Yes.  I can also take "Das Lied der Deutschen" and a famous Haydn
musical poem, and turn them into "Deutschlandlied", making it a German
national anthem.  Now I have forever changed the *meaning* of those
two works of art -- each with its own very different origin -- for all
modern experiences.  Then I can further go on to use that anthem
widely in the context of a world war, and all of the pomp and ceremony
of a military government, and again - through copying, broadcasting,
and reassociation - change its meaning for any future listeners.

> Thus trademarks are only useful to the extent that they are rivalrous.

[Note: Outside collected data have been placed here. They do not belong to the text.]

Relaxed crystal structures

RbAg2EuTe4 (P4mm), relaxed in r2SCAN+rVV10:
{"group": "P4mm", "cell": {"a": 4.474, "c": 11.918}, "sites": [["Rb", "1a", 0, 0, 0], ["Ag", "2c", 0.5, 0, 0.285], ["Eu", "1b", 0.5, 0.5, 0.532], ["Te", "1a", 0, 0, 0.4474], ["Te", "1b", 0.5, 0.5, 0.1417], ["Te", "2c", 0.5, 0, 0.7437]]}

BaAg2GaS4 (I-42m), relaxed in r2SCAN+rVV10:
{"group": "I-42m", "cell": {"a": 6.806, "c": 7.778}, "sites": [["Ba", "2a", 0, 0, 0], ["Ga", "2b", 0, 0, 0.5], ["Ag", "4d", 0, 0.5, 0.25], ["S", "8i", 0.1954, 0.1954, 0.3347]]}

KBaAg2Te4 (P4mm), relaxed in r2SCAN+rVV10:
{"group": "P4mm", "cell": {"a": 4.527, "c": 11.977}, "sites": [["K", "1a", 0, 0, 0], ["Ag", "2c", 0.5, 0, 0.2602], ["Ba", "1b", 0.5, 0.5, 0.5254], ["Te", "1a", 0, 0, 0.4176], ["Te", "1b", 0.5, 0.5, 0.1187], ["Te", "2c", 0.5, 0, 0.7586]]}

NaBaAg2Te4 (P4mm), relaxed in r2SCAN+rVV10:
{"group": "P4mm", "cell": {"a": 4.484, "c": 11.536}, "sites": [["Na", "1a", 0, 0, 0], ["Ag", "2c", 0.5, 0, 0.2387], ["Ba", "1b", 0.5, 0.5, 0.5186], ["Te", "1a", 0, 0, 0.4043], ["Te", "1b", 0.5, 0.5, 0.0871], ["Te", "2c", 0.5, 0, 0.7625]]}

PdPtAg2Cd4 (P4/mmm), relaxed in r2SCAN+rVV10:
{"group": "P4/mmm", "cell": {"a": 4.361, "c": 7.344}, "sites": [["Ag", "1a", 0, 0, 0], ["Pd", "1c", 0.5, 0.5, 0], ["Pt", "1b", 0, 0, 0.5], ["Ag", "1d", 0.5, 0.5, 0.5], ["Cd", "4i", 0, 0.5, 0.2497]]}

RhPtAg2Cd4 (P4/mmm), relaxed in r2SCAN+rVV10:
{"group": "P4/mmm", "cell": {"a": 4.33, "c": 7.358}, "sites": [["Ag", "1a", 0, 0, 0], ["Rh", "1c", 0.5, 0.5, 0], ["Pt", "1b", 0, 0, 0.5], ["Ag", "1d", 0.5, 0.5, 0.5], ["Cd", "4i", 0, 0.5, 0.2469]]}

RhPtAg2Cd4 (P4/mmm), relaxed in r2SCAN+rVV10:
{"group": "P4/mmm", "cell": {"a": 3.045, "c": 14.976}, "sites": [["Rh", "1a", 0, 0, 0], ["Pt", "1b", 0, 0, 0.5], ["Ag", "2g", 0, 0, 0.2451], ["Cd", "2h", 0.5, 0.5, 0.114], ["Cd", "2h", 0.5, 0.5, 0.3777]]}

PdPtAg2Cd4 (P4/mmm), relaxed in r2SCAN+rVV10:
{"group": "P4/mmm", "cell": {"a": 3.01, "c": 15.487}, "sites": [["Pd", "1a", 0, 0, 0], ["Pt", "1b", 0, 0, 0.5], ["Ag", "2g", 0, 0, 0.2485], ["Cd", "2h", 0.5, 0.5, 0.1176], ["Cd", "2h", 0.5, 0.5, 0.3796]]}

PdPtAg2Cd4 (P4mm), relaxed in r2SCAN+rVV10:
{"group": "P4mm", "cell": {"a": 3.03, "c": 15.26}, "sites": [["Pd", "1a", 0, 0, 0], ["Pt", "1a", 0, 0, 0.2399], ["Ag", "1a", 0, 0, 0.4915], ["Ag", "1a", 0, 0, 0.7517], ["Cd", "1b", 0.5, 0.5, 0.1187], ["Cd", "1b", 0.5, 0.5, 0.3604], ["Cd", "1b", 0.5, 0.5, 0.6217], ["Cd", "1b", 0.5, 0.5, 0.8823]]}

RhPtAg2Cd4 (P4mm), relaxed in r2SCAN+rVV10:
{"group": "P4mm", "cell": {"a": 3.04, "c": 15.026}, "sites": [["Rh", "1a", 0, 0, 0], ["Pt", "1a", 0, 0, 0.2384], ["Ag", "1a", 0, 0, 0.4925], ["Ag", "1a", 0, 0, 0.7556], ["Cd", "1b", 0.5, 0.5, 0.1158], ["Cd", "1b", 0.5, 0.5, 0.3591], ["Cd", "1b", 0.5, 0.5, 0.6243], ["Cd", "1b", 0.5, 0.5, 0.8869]]}

RhPdAg2Cd4 (P4mm), relaxed in r2SCAN+rVV10:
{"group": "P4mm", "cell": {"a": 3.115, "c": 14.298}, "sites": [["Rh", "1a", 0, 0, 0], ["Pd", "1a", 0, 0, 0.2358], ["Ag", "1a", 0, 0, 0.488], ["Ag", "1a", 0, 0, 0.7548], ["Cd", "1b", 0.5, 0.5, 0.1157], ["Cd", "1b", 0.5, 0.5, 0.3548], ["Cd", "1b", 0.5, 0.5, 0.6214], ["Cd", "1b", 0.5, 0.5, 0.8859]]}

RhPtAg2Cd4 (P4/mmm), relaxed in r2SCAN+rVV10:
{"group": "P4/mmm", "cell": {"a": 4.29, "c": 7.548}, "sites": [["Rh", "1a", 0, 0, 0], ["Pt", "1c", 0.5, 0.5, 0], ["Ag", "1b", 0, 0, 0.5], ["Ag", "1d", 0.5, 0.5, 0.5], ["Cd", "4i", 0, 0.5, 0.2356]]}

RhPdAg2Cd4 (P4/mmm), relaxed in r2SCAN+rVV10:
{"group": "P4/mmm", "cell": {"a": 4.329, "c": 7.41}, "sites": [["Rh", "1a", 0, 0, 0], ["Pd", "1c", 0.5, 0.5, 0], ["Ag", "1b", 0, 0, 0.5], ["Ag", "1d", 0.5, 0.5, 0.5], ["Cd", "4i", 0, 0.5, 0.2345]]}

RhPtAg2Cd4 (P4/mmm), relaxed in r2SCAN:
{"group": "P4/mmm", "cell": {"a": 4.289, "c": 7.616}, "sites": [["Rh", "1a", 0, 0, 0], ["Pt", "1b", 0, 0, 0.5], ["Ag", "1c", 0.5, 0.5, 0], ["Ag", "1d", 0.5, 0.5, 0.5], ["Cd", "4i", 0, 0.5, 0.247]]}

RhPtAg2Zn4 (P4/mmm), relaxed in r2SCAN+rVV10:
{"group": "P4/mmm", "cell": {"a": 4.09, "c": 6.904}, "sites": [["Rh", "1a", 0, 0, 0], ["Pt", "1c", 0.5, 0.5, 0], ["Ag", "1b", 0, 0, 0.5], ["Ag", "1d", 0.5, 0.5, 0.5], ["Zn", "4i", 0, 0.5, 0.2315]]}

RhPdAg2Zn4 (P4/mmm), relaxed in r2SCAN:
{"group": "P4/mmm", "cell": {"a": 4.111, "c": 6.915}, "sites": [["Rh", "1a", 0, 0, 0], ["Pd", "1c", 0.5, 0.5, 0], ["Ag", "1b", 0, 0, 0.5], ["Ag", "1d", 0.5, 0.5, 0.5], ["Zn", "4i", 0, 0.5, 0.2296]]}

Not so.  In many cases, the value and use of trademarks increase as
they are [re]used.  Both when they are used 'as intended' by the
creators of that art, to identify a narrowly defined subject -- and
when they are used as satire, or to describe similar (even competing!)
products.

The Xerox, Kleenex, and Coke brands are in some ways reduced, in
others changed, in still others burnished and enhanced by becoming
'generic' and universal, entering into the dictionary.  Those marks
are useful even when used in 'non-rivalrous' ways.   Google's colorful
and creative mark is enhanced by encouraging small and large
variations on that theme, both formally blessed as doodles and
otherwise.  And that's just in the boring world of corporate marks.

Human names are enhanced and spread throughout history by being
modified, copied, and remixed. Even the Smurfs managed only to earn
their mark and identity an eternal smurf in Smurf smurf through the
prolific smurfing of the various smurfs.